W. L. (Wenjie) Liu

Wenjie Liu is a Ph.D. Candidate in Strategic Management at Rotterdam School of Management, Erasmus University. His research focuses on organizational responses to global challenges for sustainability. He uses quantitative methods to study how different stakeholders (multinational corporations, non-governmental organizations, governments) shape the sustainability of firms and their actions toward these stakeholders. His research builds on different organizational and sociological theories and seeks to expand current understanding of achieving the United Nations’ Sustainable Development Goals in authoritarian contexts. His research has been accepted for publication in the Journal of International Business Studies and the Journal of Management.
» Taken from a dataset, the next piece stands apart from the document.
amorphous InGaZnO4, O atom (bonded to 2 In and 1 Zn; to 2 In, 1 Ga and 1 Zn without the defect; 3.02 Å from the defect) at an O vacancy (charge +2; the missing O was bonded to 2 In and 1 Ga; nearest metals Ga at 2.4 Å, In at 2.5 Å, In at 2.5 Å, Ga at 3.0 Å and Zn at 3.1 Å); HSE06 on r²SCAN geometries (remark: such values missed their lab check; a learned potential made the glass); ¹⁷O NMR quadrupolar coupling parameter C_Q 5.09 MHz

Wenjie regularly presents at international conferences, including the Academy of Management, the Academy of International Business, the Alliance for Research on Corporate Sustainability, and the Strategic Management Society. His papers have been included in AOM best paper proceedings and have received finalist positions for the 2021 OMT Best International Paper Award at the Academy of Management and the 2022 Best PhD Student Paper Award at the Group for Research on Organizations and the Natural Environment. Wenjie is also a recipient of 2022 Kwok Leung Memorial Dissertation Fund grant from the International Association for Chinese Management research.
Wenjie has held a visiting position as Research Fellow at Columbia Business School. He obtained his Master degree from the South China University of Technology.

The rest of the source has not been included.